Taylor, 38, was raised in a secular Jewish home, and in her troubled teenage years turned to belief in Jesus. Her newfound faith saved her from drug abuse and other destructive behaviors and set her on a spiritual journey that has spanned two decades.
Now a counselor, speaker and counter-missionary, she is devoting her time to helping other Jews return to Judaism.
"I spent 17 years in Christian leadership,” she said. "Now, I want to help other Jews come back to Judaism." In spite of many years of spiritual struggle, Taylor believes that God has been guiding her all along.
After adopting belief in Jesus, she married a non-Jewish man. Early in her marriage, Taylor began lighting Shabbat candles on Friday night, even though she and her husband regularly attended church services on Sunday mornings. That was the first of many experiences that led Taylor to question her religious identity.
But the crisis was temporarily resolved when they were introduced to Messianic Judaism, which they felt allowed them to believe in Jesus while still calling themselves Jews and maintaining Jewish rituals, including the Jewish Sabbath.
"I felt like I had a huge burden taken off my shoulders," Taylor said.
The Taylors, along with Penina’s Parents, ultimately opened their own Messianic congregation in Bowie, MD, but the younger couple moved on after three years.
Eventually, the family joined a Messianic congregation in northern Virginia, which led them to a meeting in Baltimore, where a woman asked if the Taylors wanted to buy a house in Park Heights, the center of Baltimore's Orthodox Jewish community. Intrigued, the family visited the house.

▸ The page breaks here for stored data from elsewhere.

Calculated properties

Ca2GdO3 (space group P-3m1, #164), interstitial P atom (P_i) by DFT (r2SCAN) -> total magnetic moment of the cell with one extra P atom relative to the pristine cell 0.04 Bohr magnetons
Zr2TaC3 (space group I4/mmm, #139), interstitial P atom (P_i) by DFT (r2SCAN) -> total magnetic moment of the cell with one extra P atom relative to the pristine cell 0.00 Bohr magnetons
Y2HfN3 (space group Immm, #71), interstitial P atom (P_i) by DFT (r2SCAN) -> total magnetic moment of the cell with one extra P atom relative to the pristine cell 0.00 Bohr magnetons
Hf4Co2Cd5 (space group P2/m, #10), interstitial P atom (P_i) by DFT (r2SCAN) -> total magnetic moment of the cell with one extra P atom relative to the pristine cell 0.00 Bohr magnetons
Fe5SiB2 (space group I4/mcm, #140), interstitial P atom (P_i) by DFT (r2SCAN) -> total magnetic moment of the cell with one extra P atom relative to the pristine cell -2.44 Bohr magnetons
Hf2GaC (space group P63/mmc, #194), interstitial P atom (P_i) by DFT (r2SCAN) -> total magnetic moment of the cell with one extra P atom relative to the pristine cell 0.00 Bohr magnetons
La3Ni2Cu3 (space group Cmcm, #63), interstitial P atom (P_i) by DFT (r2SCAN) -> total magnetic moment of the cell with one extra P atom relative to the pristine cell 0.00 Bohr magnetons
Ni13Pt2 (space group P-1, #2), interstitial P atom (P_i) by DFT (r2SCAN) -> total magnetic moment of the cell with one extra P atom relative to the pristine cell -1.51 Bohr magnetons
Hf3ZnN (space group Cmcm, #63), interstitial P atom (P_i) by DFT (r2SCAN) -> total magnetic moment of the cell with one extra P atom relative to the pristine cell 0.00 Bohr magnetons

{"formula": "Ir₂TiAl", "sg": "I4/mmm", "xc": "r2SCAN", "transport spin polarization (negative if minority spins dominate) [%]": 65, "smallest unscreened plasma frequency for any polarisation direction [eV]": 1.69, "highest Drude plasma frequency along any direction [eV]": 4.46, "ρ × λ [10⁻¹⁶ Ω m²]": 13.9, "resistivity–mean free path product along the most favorable axis [10⁻¹⁶ Ω m²]": 10.1, "highest ρλ among the transport axes [10⁻¹⁶ Ω m²]": 56.9}
{"formula": "LaRu₂Si₂", "sg": "I4/mmm", "xc": "r2SCAN", "transport spin polarization (negative if minority spins dominate) [%]": 0.00, "smallest unscreened plasma frequency for any polarisation direction [eV]": 3.37, "highest Drude plasma frequency along any direction [eV]": 5.50, "ρ × λ [10⁻¹⁶ Ω m²]": 16.8, "resistivity–mean free path product along the most favorable axis [10⁻¹⁶ Ω m²]": 10.2, "highest ρλ among the transport axes [10⁻¹⁶ Ω m²]": 24.6}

"Something inside me said I was home," said Taylor. With their modest dress - Taylor covered her hair and her husband and sons wore yarmulkes - the family looked like typical Orthodox Jews. Their congregation felt they would be ideal candidates to "reach out" to Jews in Baltimore.
When neighbors heard that a Hebrew Christian family was moving in, they turned their backs to the Taylors, making it clear that they were not welcome.
In spite of this, the Taylors began attending an Orthodox congregation, where they told the rabbi that they were an interfaith couple - she was Jewish but her husband was not. They eventually felt compelled to tell the rabbi about their true beliefs. By that point Taylor was beginning to connect with the Jewish community, and was concerned about the rabbi’s reaction.After a lengthy conversation, the rabbi assured Taylor that she would always be a Jew, no matter what she believed, even though those beliefs placed her outside the Jewish community. The rabbi asked the family to meet with a representative of Jews for Judaism.
Over the course of several meetings, the representative of Jews for Judaism showed the Taylors that their beliefs were based on falsehoods and mistranslations.
"The bricks that held the foundation of my belief were being pulled out," Taylor said. "Once that foundation had crumbled, I was forced to rebuild my faith based on the truth of the Hebrew bible."
Ultimately, her husband converted to Judaism.
Because of her experience, Taylor has some advice for the Jewish community about how to react to Jews who believe in Jesus.
"Being rude builds a wall," she said. "If they are actually Jewish we want them to come back to Judaism."
Instead, she recommends being cordial, but cautious, and contacting professionals for guidance.
"We have a job as Jews to love our fellow Jews no matter what," she said. "Turning our backs, calling them names, only reinforces the Christian myth that Jews don't have a relationship with God."